- _PROMPT_: List every politician named in the passage on Salon's 2000 Presidential Youth Debate.

- _SOURCE PASSAGE_:
**********

Those who plan to stay at home have probably settled into the comforting circular cop-out of underrepresentation: Young people don’t vote because politicians don’t address youth concerns, and politicians don’t address youth concerns because young people don’t vote. But Salon wants to remove that excuse with its 2000 Presidential Youth Debate. George Bush and Al Gore have agreed to answer 10 questions from young voters nationwide, and Salon wants you to help pick them.

If you are under 30, send us your question about whatever you want to know from Bush and Gore. We’ll forward it to the two candidates, both of whom have promised to respond. In 1996, both President Clinton and Sen. Robert Dole coughed up some answers for the 1996 Online Presidential Youth Debate.

As in the 1996 effort, Farai Chideya, syndicated columnist and editor of online political journal Pop & Politics, and writer Deroy Murdock, who sits on the board of Gen X think thank Third Millennium, have each submitted a question to get the ball rolling. The rest of the debate is up to you.

Chideya: In the decades since Brown vs. Board of Education, the Supreme Court has ruled that districts cannot be forced to use means such as busing and magnet schools to enforce desegregation orders. Today, the majority of black children attend majority-black schools, and many other children go to schools where racial integration is still a dream. If you still believe in that dream, what will you do — with laws and concrete actions — to make educational integration a reality?

Murdock: Amid all the talk about “working families” and “leaving no child behind,” both of you have said virtually nothing to the 46.6 million single American adults. Please explain why you have treated this massive voting bloc with such neglect, and how your tax cut proposals will benefit the millions of hardworking single adults who lack mortgages or children to place in day care or college.

**********

- _SOURCE DATA_:
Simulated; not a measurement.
{"material": "amorphous Mg₀.₇P₀.₃O₁.₄₅ on GaN", "family": "amorphous insulators on GaN and silicon carbide", "design": {"channel": "GaN", "host": "Mg", "guest": "P", "share": 0.3, "nitrogen": 0}, "what": "one cell of amorphous Mg₀.₇P₀.₃O₁.₄₅", "formula": "Mg33O68P14", "method": "Quenched from the melt with the learned potential PET-MAD, which also gave the vibrations, and relaxed with its cell in r²SCAN (our DFT code). The gap with vibrations is from one snapshot, so its difference from the gap at rest is noisy. A gap is at Γ. It passes over one filled level for every 20 anions, and up to as many empty ones that are spread over fewer than ten atoms. The optical permittivity is from r²SCAN in VASP.", "check_against_measurements": {"summary": "Barriers for holes were compared with 18 photoemission values from three groups, mostly of simple oxides on GaN. A change of insulator within one group's values was 0.63 eV off, against 1.03 eV for predicting no change, but among the metal oxides alone it was hardly better than predicting no change. Barriers for electrons failed the same check (1.6 eV off, no better than no change), and oxynitrides, the interface's own dipole and the other properties are unchecked.", "properties": {"barrier for holes": {"bar": "missed, with an error in a change of 0.63 eV, where 0.5 was allowed and predicting no change gives 1.03", "least_change_taken_as_resolved": "0.65 eV"}}, "failed": {"barrier for electrons": "an error in a change of 1.63 eV, against a bar of 0.50 and 1.60 for predicting no change"}}, "known_limit": "Against 12 measured cases on GaN and SiC, ten of this method's conduction edges were within about 0.8 eV, as often high as low. MgO's was about 3 eV too low, and that of an oxide of Al and Ti 1.5 eV too high. So a change in the barrier for electrons between insulators was no better than predicting none.", "caveats": ["By our own rule, a cell is partly crystallised if its cations' strongest Bragg peak is over half a perfect crystal's. Glassy ones have 0.15 to 0.4 of it, and some lie between.", "The hybrid's gaps of these glasses can miss those of real films by about 2 eV either way. Silica's is 9.9 eV against a measured 8.9 (Afanas'ev and Stesmans, 2000), and MgO's barriers on GaN are 2.3 eV for holes and 0.1 for electrons, against a measured 1.2 and 2.8 (Supardan and colleagues, 2019)."], "quench_ps": 13.8, "partly_crystallised": false, "density_g_cm3": 2.616, "optical_permittivity_zz": 2.406, "gap_ev": {"r2scan": 4.163, "hse06": 5.236, "dielectric_dependent_pbe0": 7.59, "dielectric_dependent_pbe0_with_vibrations": 7.354}, "cations": {"Mg": {"anions_around": 4.697, "median_bond_angstrom": 2.031}, "P": {"anions_around": 4.0, "median_bond_angstrom": 1.538}}, "largest_force_left_ev_angstrom": 0.01, "structure_from_learned_potential": {"lattice_angstrom": [[11.571, 0.0, 0.0], [0.0, 11.571, 0.0], [0.0, 0.0, 11.571]], "sites_fractional": [["O", 0.3905, 0.3508, 0.5629], ["O", 0.9086, 0.1302, 0.1854], ["O", 0.8209, 0.7676, 0.7416], ["O", 0.7496, 0.9325, 0.5933], ["Mg", 0.808, 0.759, 0.5679], ["Mg", 0.3274, 0.3257, 0.4085], ["Mg", 0.5105, 0.8024, 0.4415], ["Mg", 0.2686, 0.3694, 0.1404], ["O", 0.1997, 0.8956, 0.5515], ["P", 0.9075, 0.7406, 0.8406], ["O", 0.7066, 0.1613, 0.3825], ["Mg", 0.5383, 0.8128, 0.9239], ["P", 0.4051, 0.037, 0.3742], ["O", 0.0881, 0.3537, 0.165], ["Mg", 0.5, 0.2257, 0.1905], ["P", 0.5, 0.658, 0.6767], ["Mg", 0.1382, 0.5896, 0.8001], ["O", 0.1114, 0.4821, 0.6509], ["O", 0.1503, 0.6744, 0.9513], ["Mg", 0.2747, 0.7304, 0.5643], ["O", 0.8352, 0.3337, 0.3269], ["Mg", 0.8433, 0.4493, 0.4641], ["O", 0.1726, 0.5323, 0.1169], ["Mg", 0.1897, 0.3417, 0.8758], ["O", 0.6859, 0.3719, 0.465], ["O", 0.2036, 0.7444, 0.1534], ["Mg", 0.3946, 0.1889, 0.6119], ["P", 0.2186, 0.657, 0.0586], ["O", 0.8499, 0.7454, 0.9568], ["O", 0.2799, 0.5063, 0.4125], ["O", 0.8992, 0.9783, 0.0252], ["O", 0.253, 0.1979, 0.7036], ["O", 0.4769, 0.6957, 0.803], ["Mg", 0.5187, 0.9987, 0.1205], ["O", 0.7451, 0.7242, 0.4129], ["O", 0.2995, 0.3087, 0.9945], ["O", 0.2726, 0.4787, 0.8134], ["O", 0.5749, 0.6627, 0.0116], ["O", 0.4024, 0.5904, 0.2455], ["Mg", 0.6895, 0.4571, 0.7858], ["Mg", 0.1155, 0.8637, 0.707], ["Mg", 0.4459, 0.2679, 0.9372], ["O", 0.6844, 0.1668, 0.8052], ["P", 0.9961, 0.2169, 0.5012], ["O", 0.6235, 0.3372, 0.6881], ["O", 0.3183, 0.9505, 0.3294], ["O", 0.5248, 0.162, 0.0384], ["O", 0.5922, 0.5604, 0.6733], ["Mg", 0.9993, 0.9977, 0.8811], ["O", 0.5762, 0.773, 0.2878], ["Mg", 0.7523, 0.937, 0.7626], ["Mg", 0.8621, 0.2176, 0.8199], ["P", 0.3815, 0.5824, 0.3768], ["O", 0.3852, 0.606, 0.6305], ["O", 0.9592, 0.617, 0.8198], ["O", 0.037, 0.1321, 0.0014], ["O", 0.9887, 0.8645, 0.5618], ["O", 0.9338, 0.3196, 0.5576], ["Mg", 0.3938, 0.5612, 0.8873], ["Mg", 0.2028, 0.8487, 0.2763], ["O", 0.5742, 0.1408, 0.611], ["P", 0.0573, 0.4575, 0.0867], ["O", 0.4974, 0.5261, 0.4183], ["Mg", 0.8923, 0.5003, 0.9332], ["O", 0.6632, 0.924, 0.9025], ["O", 0.9132, 0.1217, 0.4671], ["O", 0.0628, 0.4287, 0.957], ["O", 0.7129, 0.9277, 0.3568], ["P", 0.5931, 0.2124, 0.722], ["O", 0.6857, 0.0094, 0.1223], ["O", 0.1292, 0.0292, 0.765], ["O", 0.4738, 0.0809, 0.2685], ["Mg", 0.5443, 0.4286, 0.5579], ["Mg", 0.7669, 0.8703, 0.0478], ["O", 0.3567, 0.1426, 0.4416], ["O", 0.8492, 0.3903, 0.7996], ["Mg", 0.7686, 0.0502, 0.2571], ["O", 0.0637, 0.2406, 0.791], ["O", 0.8947, 0.5718, 0.5624], ["O", 0.7274, 0.5277, 0.9383], ["O", 0.5339, 0.761, 0.6028], ["Mg", 0.5216, 0.4573, 0.2558], ["Mg", 0.898, 0.0111, 0.5966], ["P", 0.9192, 0.1076, 0.0526], ["Mg", 0.9789, 0.2632, 0.2608], ["Mg", 0.0576, 0.6197, 0.5693], ["Mg", 0.2808, 0.4584, 0.6442], ["O", 0.5295, 0.4624, 0.9238], ["O", 0.0047, 0.834, 0.8313], ["O", 0.0724, 0.146, 0.5946], ["P", 0.7085, 0.8005, 0.3103], ["Mg", 0.6525, 0.0276, 0.4952], ["O", 0.3452, 0.6312, 0.0337], ["O", 0.6148, 0.4867, 0.1241], ["Mg", 0.6706, 0.0914, 0.9717], ["O", 0.9432, 0.5132, 0.1079], ["O", 0.1202, 0.7281, 0.4471], ["O", 0.8256, 0.1806, 0.9893], ["O", 0.8877, 0.053, 0.7621], ["O", 0.1606, 0.7073, 0.6819], ["Mg", 0.9523, 0.4445, 0.6794], ["P", 0.0942, 0.8574, 0.477], ["O", 0.3667, 0.7089, 0.4208], ["O", 0.0742, 0.2563, 0.4031], ["O", 0.4724, 0.2136, 0.7786], ["P", 0.6133, 0.5358, 0.0043], ["O", 0.4897, 0.972, 0.4562], ["O", 0.0781, 0.9214, 0.3649], ["Mg", 0.4725, 0.7198, 0.1446], ["P", 0.7112, 0.2916, 0.3608], ["P", 0.132, 0.1538, 0.7196], ["O", 0.7765, 0.788, 0.2005], ["O", 0.3884, 0.3391, 0.2507], ["O", 0.4561, 0.8616, 0.0606], ["O", 0.6216, 0.3163, 0.2677]]}, "structure_after_r2scan": {"lattice_angstrom": [[11.564, -0.053, 0.183], [-0.053, 10.842, -0.029], [0.183, -0.029, 11.765]], "sites_fractional": [["O", 0.3847, 0.3343, 0.5479], ["O", 0.8973, 0.1356, 0.1802], ["O", 0.8343, 0.7692, 0.7327], ["O", 0.7619, 0.9359, 0.5836], ["Mg", 0.8463, 0.7639, 0.5589], ["Mg", 0.2952, 0.3091, 0.4118], ["Mg", 0.5253, 0.7746, 0.4425], ["Mg", 0.2599, 0.3786, 0.1541], ["O", 0.2111, 0.9186, 0.5499], ["P", 0.915, 0.7321, 0.8275], ["O", 0.7151, 0.1701, 0.3925], ["Mg", 0.5445, 0.8045, 0.9302], ["P", 0.4162, 0.0252, 0.3623], ["O", 0.0722, 0.355, 0.1861], ["Mg", 0.5028, 0.2478, 0.1827], ["P", 0.5102, 0.6524, 0.6968], ["Mg", 0.1462, 0.5854, 0.7815], ["O", 0.1204, 0.4741, 0.6433], ["O", 0.1575, 0.6693, 0.9376], ["Mg", 0.3199, 0.7824, 0.5894], ["O", 0.8358, 0.3591, 0.334], ["Mg", 0.8254, 0.5234, 0.4328], ["O", 0.1562, 0.5388, 0.1192], ["Mg", 0.1658, 0.3282, 0.9116], ["O", 0.6837, 0.3983, 0.4736], ["O", 0.1925, 0.7657, 0.1319], ["Mg", 0.3924, 0.166, 0.5961], ["P", 0.211, 0.6604, 0.0506], ["O", 0.8511, 0.713, 0.9416], ["O", 0.2555, 0.5202, 0.4295], ["O", 0.9054, 0.9737, 0.0213], ["O", 0.2508, 0.2105, 0.6877], ["O", 0.4675, 0.6995, 0.8151], ["Mg", 0.5155, 0.0015, 0.1218], ["O", 0.7584, 0.6955, 0.4022], ["O", 0.2893, 0.3017, 0.0133], ["O", 0.256, 0.4552, 0.8242], ["O", 0.5743, 0.643, 0.024], ["O", 0.3776, 0.6015, 0.2599], ["Mg", 0.684, 0.4558, 0.7906], ["Mg", 0.1125, 0.8635, 0.6963], ["Mg", 0.4317, 0.2614, 0.9391], ["O", 0.6789, 0.1597, 0.7975], ["P", 0.0164, 0.2369, 0.5058], ["O", 0.6052, 0.3394, 0.6899], ["O", 0.3431, 0.9332, 0.2983], ["O", 0.5252, 0.1636, 0.0372], ["O", 0.6327, 0.6014, 0.6951], ["Mg", 0.003, 0.0051, 0.8771], ["O", 0.5872, 0.7423, 0.2861], ["Mg", 0.7562, 0.9411, 0.7543], ["Mg", 0.8604, 0.227, 0.8126], ["P", 0.3606, 0.5948, 0.3905], ["O", 0.4269, 0.548, 0.6637], ["O", 0.9723, 0.6069, 0.7993], ["O", 0.0375, 0.1451, 0.0025], ["O", 0.0022, 0.8812, 0.5541], ["O", 0.9381, 0.3226, 0.5707], ["Mg", 0.3769, 0.551, 0.8848], ["Mg", 0.1984, 0.8512, 0.2711], ["O", 0.5666, 0.1272, 0.6126], ["P", 0.0357, 0.46, 0.1069], ["O", 0.4796, 0.5401, 0.4266], ["Mg", 0.881, 0.5092, 0.9398], ["O", 0.6757, 0.9125, 0.899], ["O", 0.9438, 0.144, 0.4397], ["O", 0.0335, 0.4206, 0.9812], ["O", 0.7201, 0.9123, 0.3513], ["P", 0.5811, 0.2044, 0.7232], ["O", 0.6844, 0.9986, 0.1167], ["O", 0.1387, 0.0292, 0.7656], ["O", 0.4957, 0.09, 0.2722], ["Mg", 0.526, 0.4287, 0.5599], ["Mg", 0.7729, 0.856, 0.0416], ["O", 0.3494, 0.1209, 0.4345], ["O", 0.8438, 0.4044, 0.7924], ["Mg", 0.7527, 0.0539, 0.2509], ["O", 0.0629, 0.245, 0.7926], ["O", 0.9271, 0.5973, 0.5413], ["O", 0.7134, 0.4759, 0.9679], ["O", 0.4975, 0.7617, 0.6127], ["Mg", 0.5036, 0.4641, 0.2729], ["Mg", 0.9055, 0.0321, 0.5871], ["P", 0.9174, 0.113, 0.05], ["Mg", 0.9718, 0.2501, 0.2866], ["Mg", 0.1111, 0.6036, 0.531], ["Mg", 0.2768, 0.411, 0.6628], ["O", 0.5174, 0.4504, 0.907], ["O", 0.0109, 0.8318, 0.8306], ["O", 0.0697, 0.1413, 0.5972], ["P", 0.7178, 0.7788, 0.301], ["Mg", 0.6543, 0.0248, 0.492], ["O", 0.3379, 0.6207, 0.0381], ["O", 0.5444, 0.4379, 0.1138], ["Mg", 0.6703, 0.0885, 0.9685], ["O", 0.928, 0.5288, 0.1331], ["O", 0.1282, 0.7518, 0.4208], ["O", 0.8254, 0.1836, 0.9823], ["O", 0.8939, 0.0568, 0.7556], ["O", 0.1917, 0.7117, 0.6693], ["Mg", 0.9512, 0.4708, 0.6697], ["P", 0.1114, 0.8833, 0.4696], ["O", 0.3597, 0.7266, 0.4373], ["O", 0.1108, 0.2879, 0.4255], ["O", 0.462, 0.1946, 0.7835], ["P", 0.5902, 0.5036, 0.0078], ["O", 0.4957, 0.9558, 0.4463], ["O", 0.1025, 0.9657, 0.3676], ["Mg", 0.4571, 0.7134, 0.1438], ["P", 0.7134, 0.3109, 0.3726], ["P", 0.1325, 0.159, 0.7165], ["O", 0.7873, 0.767, 0.1923], ["O", 0.3735, 0.3388, 0.2639], ["O", 0.456, 0.859, 0.0582], ["O", 0.6225, 0.3317, 0.2831]]}, "run_times": ["r²SCAN and HSE06 on the channel's crystal in our DFT code (4 atoms): 11 s on 16 vCPUs (Intel Xeon).", "melt, quench and vibrations of the glass with PET-MAD, 6 runs (115 atoms): 2,301 to 2,423 s each on 4 vCPUs (AMD EPYC).", "r²SCAN relaxation of the glass in our DFT code, 6 runs (115 atoms): 158 to 1,501 s each on 16 vCPUs (Intel Xeon).", "levels of the glass in our DFT code, once with HSE06 and twice with dielectric-dependent PBE0, 6 runs (115 atoms): 297 to 558 s each on 16 vCPUs (Intel Xeon).", "melt and quench of the insulator on the channel with PET-MAD, 10 runs (307 atoms): 1,488 to 4,299 s each on 16 vCPUs (AMD EPYC).", "r²SCAN relaxation of the stack in our DFT code, 10 runs (397 atoms): 454 to 1,631 s each on 16 vCPUs (Intel Xeon)."]}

**********

- _ANSWER TO THE PROBLEM_: George Bush, Al Gore, President Clinton, Sen. Robert Dole